Problem to work on = Check every line below for the string "surfaces", and copy the lines that contain it.

Data for analysis =
Relaxed surfaces of NiSbO4 (I41md)

Miller indices refer to the conventional cell with roughly a = 6.6 Å, c = 6.1 Å. A slab's termination, or an adsorbate's site, needn't be the most stable one. Unless it was free, the lattice is the bulk crystal's, which may come from another functional.

A (100) slab with H added as an adsorbate (HNi6O24Sb6, net moment 7.1 μB), relaxed in RPBE with the first 22 atoms held:
37
Lattice="6.0887 0 0 0 6.6633 0 0 0 23.4808" pbc="T T F"
O 0.062 3.332 5.896
O 2.918 3.332 5.861
O 4.555 1.225 6.953
O 1.459 1.256 6.994
Sb 4.539 3.332 7.019
O 1.459 5.408 6.994
O 4.555 5.439 6.953
Ni 1.522 3.332 7.13
Ni 0.006 0 7.197
Sb 2.994 0 7.253
O 3.017 3.332 8.374
O 6.082 3.332 8.428
O 3.029 0 9.229
O 6.024 0 9.2
Sb 1.442 0 10.49
Ni 4.569 0 10.49
O 1.535 2.05 10.49
O 4.497 2.055 10.49
Ni 3.065 3.332 10.49
Sb 6.041 3.332 10.49
O 1.535 4.613 10.49
O 4.497 4.608 10.49
O 3.021 6.657 11.777
O 6.06 6.655 11.798
O 0.003 3.343 12.623
O 2.992 3.362 12.569
Sb 3.018 0.017 13.739
Ni 0.055 0.028 13.769
Ni 1.586 3.343 13.889
Sb 4.506 3.343 13.883
O 1.523 1.295 14.038
O 4.578 1.269 14.024
O 1.515 5.412 14.095
O 4.581 5.438 14.071
O 2.987 3.343 15.135
O 0.009 3.302 15.229
H 0.043 4.137 15.732

A (100) slab with H added as an adsorbate (HNi6O24Sb6, net moment 7.1 μB), relaxed in RPBE with the first 22 atoms held:
37
Lattice="6.0887 0 0 0 6.6633 0 0 0 23.4808" pbc="T T F"
O 0.062 3.332 5.896
O 2.918 3.332 5.861
O 4.555 1.225 6.953
O 1.459 1.256 6.994
Sb 4.539 3.332 7.019
O 1.459 5.408 6.994
O 4.555 5.439 6.953
Ni 1.522 3.332 7.13
Ni 0.006 0 7.197
Sb 2.994 0 7.253
O 3.017 3.332 8.374
O 6.082 3.332 8.428
O 3.029 0 9.229
O 6.024 0 9.2
Sb 1.442 0 10.49
Ni 4.569 0 10.49
O 1.535 2.05 10.49
O 4.497 2.055 10.49
Ni 3.065 3.332 10.49
Sb 6.041 3.332 10.49
O 1.535 4.613 10.49
O 4.497 4.608 10.49
O 3.025 0 11.766
O 6.061 0 11.799
O 0.007 3.332 12.633
O 2.992 3.332 12.57
Sb 3.02 0 13.726
Ni 0.056 0 13.773
Ni 1.601 3.332 13.902
Sb 4.507 3.332 13.881
O 4.574 1.246 14.035
O 4.574 5.418 14.035
O 1.527 1.27 14.06
O 1.527 5.393 14.06
O 0.01 3.332 15.157
O 3.007 3.332 15.152
H 6.035 3.332 16.123

Relaxed surfaces of Sr2PdAl2 (C2/c)

Miller indices refer to the conventional cell with roughly a = 9.8 Å, b = 7.5 Å, c = 7.6 Å, beta = 101.7°. A slab's termination, or an adsorbate's site, needn't be the most stable one. Unless it was free, the lattice is the bulk crystal's, which may come from another functional.

A (110) slab (12 Al, 6 Pd and 12 Sr atoms), relaxed in r2SCAN:
30
Lattice="6.1503 0 0 -1.2089 7.5026 0 0 0 31.3065" pbc="T T F"
Sr 1.516 2.246 7.83
Sr 0.204 5.836 8.345
Al 4.48 0.188 8.575
Al 4.516 2.972 9.006
Pd 3.361 5.217 9.004
Pd 3.072 1.352 10.347
Al 2.188 3.721 10.711
Al 2.239 6.418 10.981
Sr 0.089 0.995 11.309
Sr 5.212 4.685 11.896
Sr 3.029 1.365 13.546
Sr 2.009 5.062 14.174
Al 4.839 7.051 14.407
Al -0.091 2.293 14.767
Pd 5.153 4.627 15.046
Pd 4.737 0.7 16.261
Al 3.831 3.034 16.539
Al 3.841 5.778 16.899
Sr 1.73 0.265 17.132
Sr 0.71 3.962 17.76
Sr 4.678 0.642 19.411
Sr 3.65 4.332 19.997
Al 0.291 6.412 20.325
Al 1.551 1.605 20.595
Pd 0.668 3.975 20.959
Pd 0.379 0.109 22.303
Al 5.374 2.355 22.301
Al -0.741 5.139 22.731
Sr 2.326 6.994 22.962
Sr 2.224 3.081 23.476

A (100) slab (12 Al, 6 Pd and 12 Sr atoms), relaxed in r2SCAN:
30
Lattice="7.4407 0 0 0 7.5994 0 0 0 28.744" pbc="T T F"
Sr 0.665 0.356 7.815
Sr 6.776 4.156 7.815
Al 2.487 2.845 9.217
Al 4.954 6.645 9.217
Al 5.071 1.703 9.566
Al 2.369 5.503 9.566
Pd 2.886 0.413 9.789
Pd 4.555 4.213 9.789
Sr 7.242 3.722 11.446
Sr 0.198 7.522 11.446
Sr 3.413 2.632 12.453
Sr 4.028 6.432 12.453
Al 6.131 1.429 14.133
Al 1.31 5.229 14.133
Pd 0.874 2.764 14.372
Pd 6.567 6.564 14.372
Al 1.31 0.3 14.611
Al 6.131 4.099 14.611
Sr 3.413 2.897 16.291
Sr 4.028 6.697 16.291
Sr 7.242 1.807 17.298
Sr 0.198 5.606 17.298
Pd 4.555 1.316 18.955
Pd 2.886 5.116 18.955
Al 2.369 0.026 19.178
Al 5.071 3.826 19.178
Al 2.487 2.684 19.527
Al 4.954 6.483 19.527
Sr 6.776 1.373 20.929
Sr 0.665 5.172 20.929

A (310) slab (16 Al, 8 Pd and 16 Sr atoms), relaxed in r2SCAN:
40
Lattice="7.5994 0 0 0.9784 12.1489 0 0 0 25.7983" pbc="T T F"
Al 7.277 3.922 7.932
Sr 0.969 8.477 8.044
Al 2.362 3.711 8.278
Pd 4.861 4.146 8.401
Sr 0.834 0.613 8.52
Sr 4.766 9.342 8.54
Sr 4.674 1.204 8.802
Al 3.483 6.219 8.797
Pd 1.05 5.679 9.081
Al 6.152 6.15 9.211
Al 7.275 10.696 10.409
Al 2.371 10.436 10.965
Sr 7.477 3.492 11.133
Pd 4.843 10.969 11.116
Sr 3.706 4.12 11.346
Pd 7.627 0.367 11.61
Al 2.465 0.945 11.581
Sr 0.885 7.322 11.656
Sr 4.696 7.869 11.981
Al 5.171 0.78 12.094
Al 6.114 5.31 13.705
Sr 7.567 10.369 13.817
Sr 3.779 10.917 14.142
Al 1.221 5.144 14.217
Pd 3.658 5.723 14.188
Sr 7.579 1.97 14.452
Sr 3.808 2.597 14.665
Pd 7.42 7.269 14.682
Al 2.294 7.802 14.833
Al 4.989 7.542 15.389
Al 6.111 12.088 16.587
Pd 2.636 0.411 16.717
Sr 6.611 4.885 16.996
Al 1.181 12.019 17.001
Sr 2.852 5.476 17.278
Sr 7.498 8.896 17.258
Pd 6.424 1.944 17.398
Al 1.323 2.378 17.52
Sr 3.695 9.761 17.754
Al 4.008 2.168 17.867

A (111) slab (12 Al, 6 Pd and 12 Sr atoms), relaxed in r2SCAN with the first 12 atoms held:
30
Lattice="6.1503 0 0 -2.8583 10.1132 0 0 0 28.1631" pbc="T T F"
Sr 3.385 8.333 11.738
Sr 0.348 3.875 12.062
Pd 3.482 3.009 12.517
Al 2.178 0.839 12.831
Al 3.187 5.329 13.448
Sr 0.172 7.309 13.828
Sr 5.21 0.89 14.335
Al 2.195 2.87 14.715
Al 3.204 7.359 15.332
Pd 1.899 5.19 15.646
Sr -1.116 4.324 16.101
Sr -0.861 9.979 16.425
Sr -1.112 7.661 7.665
Pd 1.972 7.088 8.454
Al 0.678 4.921 8.707
Al 1.549 9.416 9.106
Sr 1.206 1.311 9.343
Sr 3.661 4.693 9.889
Al 0.502 6.876 10.468
Al 4.347 1.253 10.976
Pd 0.177 9.21 11.233
Pd 2.346 9.102 16.93
Al 1.034 6.946 17.187
Al 4.88 1.322 17.695
Sr 1.721 3.505 18.274
Sr 4.176 6.888 18.82
Al 0.974 8.896 19.057
Al 4.704 3.278 19.456
Pd 3.409 1.111 19.709
Sr 0.343 0.538 20.498
Relaxed structures: Zr6FeAl2

One point defect at a time was put into Zr6FeAl2: Fe-on-Zr antisite (13-fold site); Al-on-Zr antisite (14-fold site). The perfect cell has 27 atoms. Its lattice was held, and the atoms relaxed.

Zr6FeAl2 (P-62m), relaxed in PBEsol (our DFT code):
{"group": "P-62m", "cell": {"a": 7.861, "c": 3.277}, "sites": [["Al", "2d", "1/3", "2/3", 0.5], ["Fe", "1a", 0, 0, 0], ["Zr", "3f", 0, 0.3988, 0], ["Zr", "3g", 0, 0.7515, 0.5]]}

Zr6FeAl2 (P-62m), relaxed in LDA (CP2K):
{"group": "P-62m", "cell": {"a": 7.782, "c": 3.251}, "sites": [["Al", "2d", "1/3", "2/3", 0.5], ["Fe", "1a", 0, 0, 0], ["Zr", "3f", 0, 0.601, 0], ["Zr", "3g", 0, 0.2488, 0.5]]}

A neutral Fe-on-Zr antisite (13-fold site) in Zr6FeAl2 (P-62m), 27-atom cell, spin-polarized, relaxed in PBEsol (our DFT code):
{"group": "Amm2", "cell": {"a": 9.832, "b": 13.616, "c": 7.861}, "sites": [["Al", "4e", 0.5, 0.1673, 0.5], ["Al", "8f", 0.1523, 0.1602, 0.4976], ["Fe", "2a", 0, 0, 0.3829], ["Fe", "2a", 0, 0, 0.9995], ["Fe", "4c", 0.3316, 0, 0.0007], ["Zr", "2b", 0.5, 0, 0.75], ["Zr", "4c", 0.1643, 0, 0.7525], ["Zr", "4c", 0.3332, 0, 0.399], ["Zr", "4d", 0, 0.1955, 0.8078], ["Zr", "4e", 0.5, 0.1243, 0.1232], ["Zr", "8f", 0.1655, 0.1234, 0.128], ["Zr", "8f", 0.3261, 0.2005, 0.7997]]}

A neutral Al-on-Zr antisite (14-fold site) in Zr6FeAl2 (P-62m), 27-atom cell, relaxed in PBEsol (our DFT code) (doubtful: the result may have an error that comes from the set-up or the analysis):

Task response =
Relaxed surfaces of NiSbO4 (I41md)
Relaxed surfaces of Sr2PdAl2 (C2/c)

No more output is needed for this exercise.